Now, Islam has very strict laws and teachings about women, the core of them being that the true nature of man is to be strong, and a woman's true nature is to be weak, and while a man must at all times respect his woman, at the same time he needs to understand that he must control her if he expects to get her respect.

It is unclear whether Malcolm's interpretation of Islam above is filtered through the teaching of the Nation of Islam (whose beliefs were not in Malcolm's lifetime considered mainstream Islamic interpretation by any source I can uncover). What seems more clear, however, is that his understanding of gender roles fits in quite well with the media portrayal of gender roles in his time and, if minimal female participation in Congress and most positions of power at that time are any indication, this interpretation appears to be the mainstream male view of the mid-sixties. At this point in his piece, Coates briefly places Malcolm's statement in historical context ("It was not an atypical thought at the time."), then abruptly implies, conclusively and without proof, that Malcolm's views were somehow harsher than the contemporary views of the time ("But from The Autobiography, there is this sense that, even in the Nation, Malcolm was seen as particularly harsh in his views of women."). This conclusory statement is made without citing any evidence that Malcolm was considered the "harsh(est minister in the Nation) in his views on women" or whether his views were harsher than those held by other popular figures (spoken or unspoken) in the general milieu of sexism that pervaded popular American thought at the time. Considering that Malcolm was actively training ministers at mosques throughout the Nation of Islam infrastructure, it's hard to accord second-hand accounts that Malcolm was harsh with the conclusion that Malcolm was the harshest to some unreasonable degree (it would be more likely to assume that the ministers Malcolm trained would be fairly in line with his own speaking style).

Near the end of his piece, Coates makes two leaps of logic that are almost wholly unrelated to the text of the Autobiography.
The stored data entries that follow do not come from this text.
compound & method & interfacial energy σ [J/m^2] \\
\hline
ZrRu2/Ga2AsP (001) Schottky contact & ML-r2SCAN meta-GGA & 0.2 \\
Ti2Ga on ZnO(10-10) & ML-r2SCAN meta-GGA & -2.1 \\
V2B3/diamond (110) Schottky contact & ML-r2SCAN meta-GGA & 4.4 \\
Ti3Pt/CdS (0001) Schottky contact & ML-r2SCAN meta-GGA & -0.9 \\
CaGe2 on AlN(000-1) & ML-r2SCAN meta-GGA & 1.5 \\
TiNi/F-terminated diamond (001) Schottky contact & ML-r2SCAN meta-GGA & -2.2 \\
YB2/CdTe (001) Schottky contact & ML-r2SCAN meta-GGA & 0.3 \\
HfRu/AlGaAs2 (001) Schottky contact & ML-r2SCAN meta-GGA & 1.1 \\
ZrZn2/Ge (111) Schottky contact & ML-r2SCAN meta-GGA & 0.2 \\
CuTe/AlAs (001) Schottky contact & ML-r2SCAN meta-GGA & 0.6 \\
ZrSi2/ZnO (000-1) Schottky contact & ML-r2SCAN meta-GGA & -2.9 \\
MoAl5/diamond (001) Schottky contact & ML-r2SCAN meta-GGA & 3.7 \\
BeCu/β-Ga2O3 (001) Schottky contact & ML-r2SCAN meta-GGA & -1.7 \\
Cr2AlC/SiGe (001) Schottky contact & ML-r2SCAN meta-GGA & 1.2 \\
RhGe/H-terminated diamond (110) Schottky contact & ML-r2SCAN meta-GGA & 0.5 \\
Mo2B/diamond (111) Schottky contact & ML-r2SCAN meta-GGA & 3.8 \\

His first leap of logic involves Coates essentially putting words into Malcolm's mouth about "detesting" dominant women, words that are not based on statements made in the Autobiography or any other source, when Coates states, "...his older sister exactly the kind of 'domineering' and 'demanding' woman whom he seemingly detests." How can an argument be made that Malcolm "seemingly detest[ed]" women of an independent character, when the cited passages only seem to state Malcolm's belief in patriarchal family structure, a structure generally promoted throughout mass media portrayals of gender at that time? There is a stark difference between reinforcing popular patriarchial thought of one's time and "detesting" independent-minded women. Coates covers this distance in a single leap of logic, without seeking further sources to back his claim.

Coates makes his second leap by arguing that while Malcolm effusively praises his sister Ella in the Autobiography, he does so because "[i]t was almost as if to Malcolm, Ella wasn't really a woman." This, again, is based on no statement in the book or any other source. It is purely drawn from Coates' imagination. It is fine to imagine what one's historical heroes might have thought, as long as you attribute these musings to your own imagination, not to the person about whom you are imagining.
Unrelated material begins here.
Within ML-r2SCAN with HSE06 band edges, the point defect Nb_Hf in Ca2TiHfSi2O10 [P-1, no. 2] (remark: further charges may be stable) is found to have a (+/0) defect level above the top of the valence band of 3.94 eV.

The point defect F_O in Ca3ZrPb2O9 [P2_1/c, no. 14] was studied in ML-r2SCAN with HSE06 band edges (remark: further charges may be stable), where its (+/0) defect level above the top of the valence band equals 2.88 eV.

Coates' journey to re-contextualize Malcolm might be more fruitful if he seeks more sources than the Autobiography and perhaps interviews people who knew Malcolm, in order to form a more comprehensive view of the man of whom he writes. A man as complex as Malcolm X deserves a more in-depth analysis than what was presented in Coates' piece, especially before one comes to the damning conclusions Coates reached in his piece regarding Malcolm's gender viewpoint.

Addendum: Coates is an old comrade of mine from my Young African Writers Association (YAWA) days at Howard University. The YAWA experience centers around constructive criticism and I write in that spirit, so readers should respect him as such. Steel sharpens steel, however, and legacies must be contextualized properly, so here we are.